### What you need to do
Using the workshop announcement, decide whether each statement agrees with it. Answer yes or no for each, and quote the exact words that settle it.
1. The workshop takes place on a single day.
2. People attending online must register.
3. The series of lectures has three parts.

----- Source document

Dear all,

Join us for our upcoming workshop SURE-AI@STAR Midsummer on Reinforcement Learning.

The event will take place on three different days in a hybrid format: participants in Oslo can attend the talk in Room 723 in Niels Henrik Abels hus, whereas the international audience will be able to follow the talk via Zoom (see link next to each talk).

The lecturer is Xin Guo (UC Berkeley).

Title: A control-theoretical perspective of continuous-time reinforcement learning

Abstract: Reinforcement Learning (RL) is a cornerstone of modern machine learning, enabling agents to learn optimal decision-making through interaction with complex environments and other agents. While RL was traditionally developed for discrete-time settings, many real-world physical and financial systems are intrinsically continuous. This series of lectures provides a comprehensive overview of recent advancements in continuous-time RL, analyzed through the rigorous lens of stochastic control theory. It consists of three parts.

Registration is free, but mandatory for both in-person and online attendees to ensure the best logistics. The seminar link will be shared with all registered participants before the event starts.

----------
----- Provided data

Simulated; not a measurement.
{"formula": "ErAu", "space_group": "Pm-3m", "property": "relaxed structure and ground state", "method": {"name": "rev-vdW-DF2", "program": "VASP 6.6.1", "in_general": "The crystal is relaxed with density functional theory in VASP, a plane-wave PAW code, using rev-vdW-DF2, a nonlocal van der Waals functional, with spin. DFT starts from a learned potential's guess (PET-MAD or PET-OMat) where that lies near the starting structure, and from the starting structure too where the guess goes far. A few collinear magnetic orders are tried wherever a moment survives, and the relaxation keeps the starting symmetry unless such an order lowers it. All this is at 0 K, for perfectly ordered crystals, without zero-point energy, spin–orbit coupling or a Hubbard U. VASP gives the energies, forces and stresses, and our own optimiser moves the atoms and the cell, with the stress corrected for the finite cutoff.", "caveats": ["Holding 4f in the core can leave false steps in formation energy against La and Lu, which keep it in the valence. We haven't measured them in rev-vdW-DF2. A frozen 4f shell overstates the lanthanides' contraction. In our r²SCAN tests against measured cells, insulators' volumes were typically 2% too large with Pr or Nd and 1 to 2% too small with Dy to Tm, against 0.5% too large with Y, La or Lu.", "Our PAW files hold the 4f electrons of Er in the core, as those of a trivalent ion, so its 4f moments and levels are left out unless a method treats that shell by name."]}, "notes": ["Er is calculated as trivalent, with its 4f electrons held in the core, so their moment and levels are left out.", "Holding 4f in the core can leave false steps in formation energy against La and Lu, which keep it in the valence. We haven't measured them in rev-vdW-DF2. A frozen 4f shell overstates the lanthanides' contraction. In our r²SCAN tests against measured cells, insulators' volumes were typically 2% too large with Pr or Nd and 1 to 2% too small with Dy to Tm, against 0.5% too large with Y, La or Lu."], "structure": {"cell": {"a": 3.535}, "sites": [["Er", "1a", 0, 0, 0], ["Au", "1b", 0.5, 0.5, 0.5]], "relaxed_in": "rev-vdW-DF2", "starting_structure": "a measured one from the Crystallography Open Database", "before_relaxation": {"space_group": "Pm-3m", "cell": {"a": 3.535}, "sites": [["Er", "1a", 0, 0, 0], ["Au", "1b", 0.5, 0.5, 0.5]]}}, "values": {"volume_Å3_per_atom": 22.09, "density_g_per_cm3": 13.69, "formation_energy_eV_per_atom": -0.928, "band_gap_eV": 0.0, "magnetic_order_without_4f_moments": "none"}, "measured": ["Measured at an unlisted temperature: a = 3.535 Å (McMasters et al., Journal of the Less Common Metals, 1971; COD 1510124). The relaxed volume is the same."], "notes_on_the_results": {"notes": ["Relaxed ErAu: space group Pm-3m, 2 atoms in the primitive cell, 22.09 Å³ per atom, 13.69 g/cm³", "Neighbours: Er has 8 Au at 3.06 Å and 6 Er at 3.53 Å. Au has 8 Er at 3.06 Å and 6 Au at 3.53 Å.", "Formation energy: −0.928 eV per atom, from hcp Er (space group P6_3/mmc) and fcc Au (space group Fm-3m).", "Magnetism: no moments. No lower state came from starting with parallel or opposed spins. Er's 4f moment is left out, since its 4f electrons are held in the core.", "Band gap (rev-vdW-DF2): none, so it is a metal. The density of states at the Fermi level, averaged over about 0.1 eV, is 0.48 per eV per atom."]}, "run_times": {"this_calculation": ["VASP, rev-vdW-DF2 single point, 6 runs (light settings): from 15 s (2 atoms, 5×5×5 k-mesh, spin-polarised) to 59 s (4 atoms, 432 k-points, spin-polarised) on 16 vCPUs (AMD EPYC), summing to 3.2 min.", "The learned potential PET-OMat, finite-difference Hessian to precondition DFT's relaxation, 2 runs (2 atoms): 9 to 12 s each on 4 vCPUs (Intel Xeon).", "VASP, rev-vdW-DF2 relaxation, 2 runs (2 atoms, 3 steps): 43 s (11×11×11 k-mesh) and 53 s (2,916 k-points) on 16 vCPUs (Intel Xeon).", "VASP, rev-vdW-DF2 single point with band energies (2 atoms, 11×11×11 k-mesh, bands at 118 k-points): 21 s on 16 vCPUs (AMD EPYC).", "Together these used 83 vCPU-minutes."]}}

----------

### Result of this exercise
1. No: "The event will take place on three different days"
2. Yes: "Registration is free, but mandatory for both in-person and online attendees"
3. Yes: "It consists of three parts."